You can access it here to copy it to your own Google Drive. You also need to install Zen to run it for yourself.
The Model
Our model has two inputs and multiple parameters. Let’s review them.
On the one hand, we have player data. We gathered it from footystats.org for both national leagues and international games. While our data is not exhaustive, it is sufficient for development.
On the other hand, we have games played during the World Cup itself.
We keep our strategy simple. Using the players’ statistics, we start by computing a score associated with each country, using only pre World-Cup data. Once this score (and the associated ranking) is known, we can use this to compute points to give after each game.
Pre-World-Cup scoring
We must compute scores at the player level to compute any team’s total score. After all, the data we have is Messi (get it?); for example, Portugal’s star player, Cristiano Ronaldo, will have stats from Manchester United and his national team. You can see the calculations in the `Player-scores` worksheet if you want to get to the dirty bits of how we did it. The player’s score depends on his position, and we take the maximum of their performance between their scores with their national team and their club. An additional parameter can be fiddled with in the `Parameters` sheet. We give a value to the professional league the players belong to, which becomes a multiplicative bonus (defaulting to 1). It is a subjective factor that might reveal our biases, but anybody using this model is encouraged to change them to their liking.
Now that we have a value for each player, we compute their team’s score using a `group-by` and a `sum` directive. Next, we group the players by country and sum their scores. This calculation is in the `Country-scores` worksheet.
As we said earlier, our data is incomplete.
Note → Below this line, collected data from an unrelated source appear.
Wherever a method is named below, the value is a machine-learned estimate of what it would give, not a calculation or measurement. Some random noise has been added.

According to ML-estimated r²SCAN, the energy of segregation (dopant at the optimal interface site minus dopant in the semiconductor) for the Ru/Ge (111) interface with a single tantalum interstitial (remark: an idealized interface) equals about -3.8 eV.
For a layer of Os (0001) on a substrate of Nb2O5 (111) with an amount of aluminum equivalent to 0.25 ML sandwiched between them (remark: not checked against measurements), the interfacial work of separation at the ML-estimated r²SCAN level of theory is 1.9 J/m^2.
Next is a single tellurium atom replacing Se and the vanadium adatom in adjacent positions in the monolayer MoSe2 lattice, where ML-estimated HSE06 puts the binding energy (separated minus paired, all defects neutral) at -0.12 eV.
The ML-estimated HSE06 number for the binding energy (positive means attraction) for neutral pair from neutral constituents of a vacancy of O next to Co on Si's site in HfSiO4 (I41/amd) is 4.7 eV.
Going by ML-estimated HSE06, the incremental interstitial binding energy for the complex formed when an interstitial niobium atom joins a single Zn4V defect in diamond-cubic Ge (Fd-3m) (remark: all defects neutral) should be 2.2 eV.
Modelling one nickel atom in an interstitial position held at a cluster of one N substituted next to a vacancy in α-Ge with ML-estimated HSE06, one finds that the interstitial binding energy (relative to the existing neutral cluster and a distant neutral interstitial, positive if bound) is 3.2 eV.
The entry for the oxygen interstitial located at the SiGe (110)/V3Si (A15) boundary (remark: an idealized interface) records the ML-estimated r²SCAN segregation energy (final minus initial energy as the dopant leaves the semiconductor interior for the best interface site) as -1.59 eV.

Also, in some cases, teams have a shortened roster (e.g., France only brought 25 players). So the next step is to normalize these scores by averaging them over the number of players in each lineup. See the `Country-normalized` worksheet. Finally, we use the `sort` directive to produce a pre-World Cup ranking.
Incorporating World Cup games
We specified earlier two inputs: players’ data and world cup games. How do we consider the latter? Matches can be appended to the `Game-actual-results` worksheet.
The games are evaluated in the `Scored-games` worksheet. We start by computing two things:
- The goal difference.
- Whether the game represents an upset (by upset, we mean whether the lower-ranking team in our pre-WC order beats or ties the higher-ranking one).
Obviously, the higher the goal difference, the more points the winning team gets. Similarly, if a game is an upset, then the number of points given to the winning team (and deducted from the losing team) increases significantly.
Once again, if you want the detail of the formula, we invite you to look at the spreadsheet.
Once this is done, we calculate the score adjustments in the `Adjust` worksheet and combine it with the `Country-normalized` one to produce the final scores. Finally, one last `sort` directive is used to produce the `Prediction` result sheet.
Fun things to try
Now that we understand how this Zen-enhanced spreadsheet works have some fun with it. Change the World Cup games results to indulge in `what if?` analysis. Or try removing recent matches to see the rankings earlier in the tournament. Fiddle with the sheet as much as you like. You can always return to our original spreadsheet to get a new copy.
Conclusion
Zen allows us not to worry about the rest of the spreadsheet anymore and only with the input data. Press the `Run all` button to recompute the predictions after modifying player data or adding a new game to the list.
While this model is far from perfect and is very much a toy project, it calculates an objective and reproducible ranking that is easy to understand and modify. For example, it would be relatively simple to change how we assign player scores and recompute the predictions in one click.